City council reorganization meeting
Important meeting at Burbank City Hall tomorrow morning. Officially, it is called the reorganization of the city council. To many voters, activists, and concerned citizens it is considered a changing of the guard and the ushering in of a new era in local government. The leader of the old guard, 20-year veteran City Councilman/Mayor, Dave Golonski, will be stepping down and after being voted out in the General Election, earlier this month.
Newly-elected City Councilman, Bob Frutos, will be sworn in along with re-elected members, Dr. David Gordon and Jess Talamantes. A new mayor and vice-mayor will be selected by the council members. Who is picked for those positions will say a lot about this new council. Stay tuned.
The re-organization meeting is in the city council chambers at 10 a.m. tomorrow.
Kudos for the Burbank Traffic Commission
Four concerned citizens and members of the Burbank Traffic Commission took their plea for some action on a critically congested section of Victory Place straight to the city council on April 16, 2013. The commission members, Brian Malone, Kevin Harrop, Linda Barnes and Chairperson, David Carletta were clearly frustrated by apparent efforts by certain city staffers to derail their proposal from reaching the city council.
Rather than give-up, these dedicated commissioners, took their concerns directly to the city council during public comments. For over two years, the commissioners claimed they have been voicing their concerns to staffers like the Traffic Engine Ken Johnson and Public Works Director Bonnie Teaford. Anyone who has driven Victory Place to get to Costco or the Empire Center knows what a traffic bottleneck that is.
This is where Councilman Golonski shines. While some council members easily buy the excuses and scare tactics of the staffs, Golonski is skeptical. The mayor said he was “disappointed” it took so long for the commission’s recommendation to reach the council. Also, he observed: “… when staff doesn’t support something it’s hard for it to get a fair hearing.”
Golonski proposed bringing in an independent consultant to come up with a solution to that traffic nightmare at the Five Points intersection and the nearby underpass on Victory Place. The council voted 4-to-1 to have the staff bring back a cost assessment for an outside traffic consultant. A clear victory for the traffic commissioners.
Fallout from Measure “S” ballot failure
To most voters, Measure “S” on the April 9, 2013 ballot, was just another tax. To add to the measure’s negative vibe, it supports a program run by the Burbank Water and Power, known to jack up residents utility rates while handing out fat raises to top officials ant dropping bundles of money on pet projects.
However, resident Penny Proctor, put a face on the measure when she spoke to the city council at the April 16, meeting about what it is like to struggle to pay those high utility rates if you’re low income. Proctor is one of about 1,900 residents on the Burbank Water and Power Lifeline Program. Measure “S” would have continued the discounts for sewer and refuse rates for those on the Lifeline plan, by a special tax on utility bills for all other users.
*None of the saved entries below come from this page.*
* CaZn2InSi (space group P4/nmm, no. 129): ML-r2SCAN meta-GGA hydrostatic bulk modulus 66 GPa
* Ta4In9Hg3Rh16 (space group P42/mmc, no. 131): ML-r2SCAN meta-GGA hydrostatic bulk modulus 174 GPa
* YCa2Au3 (space group P4/mmm, no. 123): ML-r2SCAN meta-GGA hydrostatic bulk modulus 67 GPa
* Ca2Cu3AgGa4 (space group P-4m2, no. 115): ML-r2SCAN meta-GGA hydrostatic bulk modulus 75 GPa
crystal, space group, system, functional, remark, result
Tl4Nb2S11, C2, -, ML-DFT (r2SCAN), -, bulk modulus B_0 16 GPa
rhombohedral Sr2YBi2Ge2, #166, -, ML-r²SCAN+rVV10, -, predicted band-gap energy 0.0 eV
crystalline Ru3Ti/a-SiO2 stack, -, -, ML-DFT (r2SCAN), a learned potential made the glass; this method failed a lab check, effective work function (EWF) 4.4 eV
cubic CaRhCu4, #216, -, ML-DFT (r2SCAN), -, Drude plasma energy ħΩ_p 4.0 eV
Rh (111) deposited on Sn-ended CaSnO3 (010), -, -, ML-r²SCAN+rVV10, this method failed a lab check, W_sep 2.2 J m⁻²
glassy Hf0.42Al0.2Ti0.19La0.19O1.805, -, -, ML-r²SCAN+rVV10, a learned potential made the glass, energy of formation -3.6 eV/atom
Mg3Sn on amorphous HfO2 with 2 O/nm² between them, -, -, ML-DFT (r2SCAN), a learned potential made the glass, W_sep (unrelaxed) 2.7 J m⁻²
K6MnSb5S12, C2, -, ML-evGW0, -, predicted band-gap energy 1.6 eV
hexagonal Ti3GeO4F8, #190, O-on-F antisite (O_F), ML-r²SCAN+rVV10 with HSE06 band edges, further charges may be stable, transition level ε(0/−) measured from the VBM 2.1 eV
monoclinic Ba2ZnO3, #15, La dopant on a Ba site (La_Ba), ML-r²SCAN with HSE06 band edges, further charges may be stable, transition level ε(+/0) measured from the VBM 4.2 eV
Ti2MnRhIr2, R3m, -, ML-DFT (r2SCAN), -, predicted band-gap energy 0.0 eV
a-Ti0.6Zr0.4O2 gate dielectric on 4H-SiC, -, -, ML-r²SCAN with hybrid band edges, a learned potential made the glass; this method failed a lab check, electron injection barrier -0.3 eV
orthorhombic BaYCuTe3, #63, "migration of the Cu vacancy, ion charge: 1, path: the easiest", ML-r²SCAN+rVV10 on a learned potential's paths, -, migration energy 1.4 eV
cubic AgSc2InTe6, #217, -, ML-r²SCAN+rVV10, -, predicted band-gap energy 0.0 eV
orthorhombic ScGa3(BO3)4, #24, -, ML-DFT (r2SCAN), without LO-TO splitting, highest optical phonon frequency at Γ 1337 cm-1
monoclinic Sc4Mg11Si, #11, (10-1)-oriented surface, ML-DFT (r2SCAN), -, surface energy γ 0.9 J m⁻²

Estimates, from a fitted model

Each compound, then its ML-estimated formation enthalpy [eV/atom]
CrFeH2O5 is -1.50
thallium iron sulfide Tl$_{6}$FeS$_{4}$ is -0.39
SiAg$_{8}$Se$_{6}$ is -0.23
nickel boride NiB$_{3}$ is -0.13
titanium bromide TiBr$_{5}$ is -1.15
lutetium selenide Lu$_{2}$Se$_{3}$ is -2.02
CuHClS is -0.43
Cd0.65Ho0.32F2.35 is -3.14
intermetallic Co$_{2}$ScAu is -0.38
molybdenum carbide Mo$_{3}$C is -0.10
intermetallic GdIr is -0.70
PtI2 (Pnma) is -0.16
La0.5Yb0.5H3 (Fm-3m) is -0.59
Hg$_{3}$O$_{2}$N$_{4}$Br$_{2}$ is -0.14
intermetallic ScMg$_{4}$ is -0.07
Ba4Cr4NiO14 is -2.50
{"compound": "As–Se glass (8 at.% As and 92 at.% Se)", "method": "an ML model of a learned potential", "density [g/cm³]": 4.1}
* AcLaMgAlO5 (R-3m): ML-DFT (r2SCAN) electronic band gap at the r2SCAN level without SOC 0.65 eV
* Ni7Ga (Fm-3m): ML-DFT (r2SCAN) R(450 nm) 60.9 %
* Fr2RbCrH6 (Fm-3m): ML-DFT (r2SCAN) bandwidth of the spin-wave dispersion 0.58 meV
* Mg4In4GaCoAu4 (C2/m): ML-DFT (r2SCAN) daylight transmittance of a 10 nm film 19.1 %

ML estimates for materials that may not exist.

With ML-HSE06, we obtain for Ba<sub>2</sub>Bi<sub>2</sub>O<sub>2</sub>S<sub>3</sub> (C2/m, No. 12) a high-frequency dielectric constant of 6.74.
Calculations on Mg<sub>3</sub>Te<sub>2</sub>Se (P3m1, No. 156) with ML-r2SCAN and r2SCAN+rVV10 yield a high-frequency dielectric constant of 4.79.
With ML-r2SCAN and HSE06, we obtain for Li2CuPO4 (C2/m) a high-frequency dielectric constant of 2.84.
Calculations on TlCu<sub>3</sub>Se<sub>2</sub> (Pmn2<sub>1</sub>, No. 31) with ML-r2SCAN yield a r2SCAN high-frequency relative permittivity of 13.3.
Calculations on CsInBi<sub>2</sub>Sb<sub>2</sub> (P-1, No. 2) with ML-r2SCAN yield a high-frequency dielectric constant of 12.8.
With ML-HSE06, on the structure from r2SCAN, we obtain for NaPtAsS2 (Cmc21) an ε<sub>∞</sub> (HSE06) of 8.4.
With ML-HSE06, on the structure from r2SCAN+U, we obtain for CaMnO3 (R-3) a high-frequency dielectric constant of 4.84.
Calculations on GdAlO<sub>3</sub> (R-3c, No. 167) with ML-HSE06 yield a high-frequency dielectric constant of 4.00.
Calculations on Gd<sub>2</sub>VPO<sub>8</sub> (P1, No. 1) with ML-r2SCAN and r2SCAN+rVV10 yield a high-frequency dielectric constant of 3.86.
With ML-r2SCAN, we obtain for LiBH<sub>3</sub> (C2/m, No. 12) a r2SCAN high-frequency relative permittivity of 2.90.
Calculations on Ag<sub>8</sub>Hg<sub>3</sub>Sb<sub>2</sub>Pb<sub>3</sub>Se<sub>8</sub>S<sub>6</sub> (P-3, No. 147) with ML-r2SCAN yield a r2SCAN high-frequency relative permittivity of 11.8.
With ML-r2SCAN, we obtain for ZrV10Ru3O30 (P3112) a r2SCAN high-frequency relative permittivity of 8.4.
Calculations on MgCd3S4 (P-43m) with ML-HSE06 yield a high-frequency dielectric constant of 4.77.
Calculations on SrGeO<sub>2</sub>S (Cmcm, No. 63) with ML-HSE06, on the structure from r2SCAN yield a high-frequency dielectric constant of 3.39.
Calculations on ordered Hf<sub>0.75</sub>Ti<sub>0.25</sub>SnO<sub>3</sub> (Pm, No. 6) with ML-r2SCANh yield a high-frequency dielectric constant of 5.23.
With ML-r2SCAN, we obtain for SrNb<sub>4</sub>O<sub>11</sub> (C2/m, No. 12) a high-frequency dielectric constant of 5.13.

On April 22, I got an email response from Burbank City Clerk, Zizette Mullins, saying: “… Mrs. Teaford, Public Works Director spoke with Ms. Proctor last week and clarified the issue with her.’ Well, that’s not quite the case. I’ve spoken with Proctor twice and she told me the issue, “… has not been resolved.” Penny believes the voters did not realize what they were voting against and wants to see the measure “put back on the ballot.”
Meanwhile, the Lifeline benefits for many disabled and low income residents are scheduled to go away in July. Proctor was told the city staff is going to go before the city council in May with some “alternatives.” She plans to keep up her quest until some relief is found for these needy residents. Three cheers for Penny.